**Your assignment**
According to the court opinion on the election of ecclesiastics, how many sections does the 1971 Election Code have?

**Supplied text**
>>>
The repeal of the ban is further made manifest in the light of the 250 sections of the 1971 Election Code since "(T)he intent to repeal all former laws upon the subject is made apparent by the enactment of subsequent comprehensive legislation establishing elaborate inclusions and exclusions of the persons, things and relationships ordinarily associated with the subject. Legislation of this sort which operates to revise the entire subject to which it relates, by its very comprehensiveness gives strong implication of a legislative intent not only to repeal former statutory law upon the subject, but also to supersede the common law relating to the same subject." 10
As a pure question of law, on the sole issue joined by the parties, therefore, I hold that the ban in section 217 of the Administrative Code against the election of ecclesiastics (and the three other categories therein mentioned) to a municipal office has been repealed by the provisions of the Election Code of 1971, which nowhere in its all-embracing and comprehensive text mentions-ecclesiastics (as well as the three other categories in the aforesaid Administrative Code provision) as among those ineligible or disqualified to run for public office (national or local).
II. On the constitutional dimension given motu proprio to the case in the main opinion of Mr. Justice Fernando, by way of "Constitutional objections to the continuing force and effectivity of Section 2175 as far as ecclesiastics are concerned" 11 , I concur with the main opinion, concurred in by five other members of the Court, viz, Justices Munoz Palma, Concepcion Jr., Santos, Fernandez and Guerrero that the archaic Administrative Code provision declaring ecclesiastics ineligible for election or appointment to a municipal office is inconsistent with and violative of the religious freedom guaranteed b the 1935 Constitution 12 and that to so bar them from office is to impose a religious test in violation of the Constitutional mandate that "No religious test shall be required for the exercise of civil or political rights."
<<<
**Supplied data**
>>>
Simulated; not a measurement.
{"formula": "Ba3As2P4O16", "space_group": "C2/c", "property": "electric field gradients and quadrupole couplings", "method": {"name": "r²SCAN", "program": "dft", "known_error": "In our tests on 74 crystals, 83 quadrupole couplings of various elements lay typically 10% from the measured ones, and within 25% four times in five, though small ones can be far off."}, "notes": ["The gradients are for atoms at rest. Vzz is the tensor's principal value of largest size. A coupling is the size of eQVzz/h, for the isotope's tabulated quadrupole moment Q (Stone, IAEA, INDC(NDS)-0833, 2021). A site's number counts its element's sites in the structure's order.", "The remaining notes are on the crystal's structure and ground state.", "The gap in r²SCAN is typically 20 to 30% too narrow, by our tests."], "structure": {"cell": {"a": 20.761, "b": 8.51, "c": 8.934, "beta": 107.73}, "sites": [["Ba", "4e", 0, 0.0321, 0.25], ["Ba", "8f", 0.2125, 0.0695, 0.7742], ["As", "8f", 0.0946, 0.4818, 0.6779], ["P", "8f", 0.1185, 0.2011, 0.0099], ["P", "8f", 0.1413, 0.3057, 0.4436], ["O", "8f", 0.0657, 0.2972, 0.3834], ["O", "8f", 0.0838, 0.07, 0.072], ["O", "8f", 0.0844, 0.3641, 0.0389], ["O", "8f", 0.1027, 0.1924, 0.8319], ["O", "8f", 0.163, 0.381, 0.6169], ["O", "8f", 0.1647, 0.4337, 0.339], ["O", "8f", 0.1823, 0.1588, 0.4561], ["O", "8f", 0.1945, 0.2054, 0.0928]], "relaxed_in": "r²SCAN", "starting_structure": "a guess, made by putting other elements into another crystal's structure, and relaxing or resizing it with learned potentials"}, "values": {"sites": {"Ba1": {"Vzz_1e21_V_per_m2": 5.97, "asymmetry": 0.77, "isotope": "137Ba", "quadrupole_coupling_size_MHz": 34.1, "highest_NQR_line_MHz": 18.7}, "Ba2": {"Vzz_1e21_V_per_m2": 6.5, "asymmetry": 0.68, "isotope": "137Ba", "quadrupole_coupling_size_MHz": 37.1, "highest_NQR_line_MHz": 20.0}, "As": {"Vzz_1e21_V_per_m2": -27.1, "asymmetry": 0.12, "Vzz_axis": "at 55° to its shortest bond (to O)", "isotope": "75As", "quadrupole_coupling_size_MHz": 204, "highest_NQR_line_MHz": 102}, "P1": {"Vzz_1e21_V_per_m2": 5.46, "asymmetry": 0.07}, "P2": {"Vzz_1e21_V_per_m2": -6.38, "asymmetry": 0.5}, "O1": {"Vzz_1e21_V_per_m2": 6.91, "asymmetry": 0.11, "isotope": "17O", "quadrupole_coupling_size_MHz": 4.28, "highest_NQR_line_MHz": 1.28}, "O2": {"Vzz_1e21_V_per_m2": 7.62, "asymmetry": 0.1, "isotope": "17O", "quadrupole_coupling_size_MHz": 4.72, "highest_NQR_line_MHz": 1.41}, "O3": {"Vzz_1e21_V_per_m2": 13.2, "asymmetry": 0.33, "isotope": "17O", "quadrupole_coupling_size_MHz": 8.14, "highest_NQR_line_MHz": 2.39}, "O4": {"Vzz_1e21_V_per_m2": 7.52, "asymmetry": 0.14, "isotope": "17O", "quadrupole_coupling_size_MHz": 4.65, "highest_NQR_line_MHz": 1.39}, "O5": {"Vzz_1e21_V_per_m2": 10.4, "asymmetry": 0.76, "isotope": "17O", "quadrupole_coupling_size_MHz": 6.44, "highest_NQR_line_MHz": 1.77}, "O6": {"Vzz_1e21_V_per_m2": 10.8, "asymmetry": 0.76, "isotope": "17O", "quadrupole_coupling_size_MHz": 6.71, "highest_NQR_line_MHz": 1.85}, "O7": {"Vzz_1e21_V_per_m2": 7.91, "asymmetry": 0.11, "isotope": "17O", "quadrupole_coupling_size_MHz": 4.9, "highest_NQR_line_MHz": 1.47}, "O8": {"Vzz_1e21_V_per_m2": 7.78, "asymmetry": 0.18, "isotope": "17O", "quadrupole_coupling_size_MHz": 4.82, "highest_NQR_line_MHz": 1.44}}}, "ground_state": {"method": "r²SCAN", "program": "dft", "energy_above_hull_meV_per_atom": 0, "magnetic_order": "none"}, "notes_on_the_results": {"notes": ["Among the atoms of As, Vzz lies along 2 different directions.", "By Löwdin's projections, As's p orbital along the axis of Vzz holds 0.89 electrons, and the two across it 0.52 each on average. These counts move charge from anions to cations, so they compare only between sites with like neighbours, and to about 0.03 electron. In our tests such counts followed large changes of a gradient, but not always those of about 10%."]}, "run_times": {"this_property": ["r²SCAN single point with electric field gradients (50 atoms, 60 k-points): 25 s on 16 vCPUs (AMD EPYC).", "r²SCAN single point (50 atoms, 60 k-points): 48 s on 16 vCPUs (AMD EPYC).", "Together these used 19 vCPU-minutes."]}}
<<<
**Task solution**
250 sections